Problem requirements: According to the piece about the automatic waitlist, how many holds does the writer have on their account?

Document extract:
DAMANI MCNEIL // SEPTEMBER 27, 2019

Hey I don’t know about you all but the new Automatic waitlist is seriously fucking up my whole system of worming my way into classes by sending a flurry of desperate emails that strike a fun balance of humiliating and charming. You’re telling me that, in light of a change that applies the tiniest dash of meritocracy to the process of getting courses here, I will now have to have the foresight of clearing the eight holds I have on my account in the last 24 hours of the enrollment period?  Next, you’re gonna tell me the front row puppy dog eyes and fake note-taking won’t do shit for me either. 

 

With double and triple emailing you on the last possible day to solve the problem out of the picture, me and you both know I got no fuckin’ shot of getting in to Astronomy 100. My major is not even remotely related to the subject you dedicate your every waking hour to more deeply understanding. I’m gonna be brutally honest--I have only a loose grasp on what even happens in Astronomy class besides pointing out constellations that look like crabs and spoons and twins. 

 

But here’s the thing: until this semester, I could have hit you with a “I’m a prospective major” with complete plausible deniability. And I mean complete plausible deniability. That was my plan. It was all of our plans.  

 

 I was gonna lie to you about how much I’m gonna study, and how I’m gonna throw myself into getting everything out of the experience possible. I was gonna beg and plead with you, remind you that you control the fate of my academic destiny and that without this class I won’t be able to walk the stage (this is untrue --there’s gonna be a hundred identical courses next semester), maybe make a little astronomy joke (please don’t eclipse my registrar dream haha), I don’t know. It was gonna be cute. It was gonna work. It’s worked a hundred times. 

 

I guess my argument is less that I think I deserve to get away with exploiting the kindness of Nobel prize-winning professors because I slept through my registration timeslot and more that it was really fun back when I was able to do that.

Dataset entries:
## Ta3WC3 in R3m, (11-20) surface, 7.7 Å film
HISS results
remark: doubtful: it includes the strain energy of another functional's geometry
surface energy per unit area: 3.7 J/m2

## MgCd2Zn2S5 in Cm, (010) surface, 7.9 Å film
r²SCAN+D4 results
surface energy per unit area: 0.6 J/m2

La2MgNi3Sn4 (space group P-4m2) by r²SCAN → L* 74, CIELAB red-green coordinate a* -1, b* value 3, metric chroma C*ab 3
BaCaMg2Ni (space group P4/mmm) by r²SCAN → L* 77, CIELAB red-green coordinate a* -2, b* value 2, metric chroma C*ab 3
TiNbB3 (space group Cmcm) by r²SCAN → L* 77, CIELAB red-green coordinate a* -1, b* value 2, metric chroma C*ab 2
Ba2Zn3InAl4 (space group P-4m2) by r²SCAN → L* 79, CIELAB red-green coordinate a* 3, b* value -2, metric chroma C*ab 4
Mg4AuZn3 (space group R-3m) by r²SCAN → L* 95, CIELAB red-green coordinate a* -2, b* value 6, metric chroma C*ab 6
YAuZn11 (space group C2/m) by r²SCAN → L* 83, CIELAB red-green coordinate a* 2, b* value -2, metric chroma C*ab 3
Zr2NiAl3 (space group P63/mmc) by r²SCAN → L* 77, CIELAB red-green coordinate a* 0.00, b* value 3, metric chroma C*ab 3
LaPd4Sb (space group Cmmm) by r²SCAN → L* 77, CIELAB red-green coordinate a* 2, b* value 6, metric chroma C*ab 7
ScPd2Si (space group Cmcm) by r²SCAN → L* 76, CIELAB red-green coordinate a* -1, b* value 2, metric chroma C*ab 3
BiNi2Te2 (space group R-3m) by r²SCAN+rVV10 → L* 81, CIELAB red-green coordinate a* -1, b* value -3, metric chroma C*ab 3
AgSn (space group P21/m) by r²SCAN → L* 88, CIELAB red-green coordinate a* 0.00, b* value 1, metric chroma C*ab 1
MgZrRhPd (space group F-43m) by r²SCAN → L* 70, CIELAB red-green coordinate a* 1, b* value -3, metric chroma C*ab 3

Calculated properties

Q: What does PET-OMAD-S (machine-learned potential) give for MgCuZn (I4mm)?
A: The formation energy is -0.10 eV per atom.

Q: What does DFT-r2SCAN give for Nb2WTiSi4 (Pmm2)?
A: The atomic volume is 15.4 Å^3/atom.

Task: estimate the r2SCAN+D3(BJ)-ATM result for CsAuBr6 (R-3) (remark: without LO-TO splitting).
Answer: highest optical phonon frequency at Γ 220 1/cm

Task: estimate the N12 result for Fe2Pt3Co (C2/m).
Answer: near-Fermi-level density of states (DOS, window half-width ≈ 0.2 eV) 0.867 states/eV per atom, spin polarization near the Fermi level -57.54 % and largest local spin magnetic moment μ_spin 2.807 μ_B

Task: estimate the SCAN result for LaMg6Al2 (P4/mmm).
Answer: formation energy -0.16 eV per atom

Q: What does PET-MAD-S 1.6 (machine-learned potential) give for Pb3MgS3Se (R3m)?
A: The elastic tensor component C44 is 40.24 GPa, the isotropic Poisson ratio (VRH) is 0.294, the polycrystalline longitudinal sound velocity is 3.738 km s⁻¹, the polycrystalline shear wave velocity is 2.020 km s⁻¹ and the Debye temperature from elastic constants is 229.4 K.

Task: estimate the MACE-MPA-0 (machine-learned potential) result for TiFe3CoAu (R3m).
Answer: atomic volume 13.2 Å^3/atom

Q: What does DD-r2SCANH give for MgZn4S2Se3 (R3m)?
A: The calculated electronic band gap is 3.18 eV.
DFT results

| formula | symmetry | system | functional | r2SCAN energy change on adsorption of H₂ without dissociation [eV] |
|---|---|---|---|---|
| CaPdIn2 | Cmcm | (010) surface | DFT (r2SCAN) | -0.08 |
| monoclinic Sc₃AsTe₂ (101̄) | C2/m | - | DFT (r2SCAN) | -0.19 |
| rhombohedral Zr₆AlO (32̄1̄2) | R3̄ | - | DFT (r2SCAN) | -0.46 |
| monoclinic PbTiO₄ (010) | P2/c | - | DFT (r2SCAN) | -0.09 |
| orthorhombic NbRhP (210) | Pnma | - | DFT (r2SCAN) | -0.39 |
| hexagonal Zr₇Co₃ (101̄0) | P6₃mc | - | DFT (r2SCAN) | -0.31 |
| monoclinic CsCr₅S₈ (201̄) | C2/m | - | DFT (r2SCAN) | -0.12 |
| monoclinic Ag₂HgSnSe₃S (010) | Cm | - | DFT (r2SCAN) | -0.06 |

Result of this task: Eight.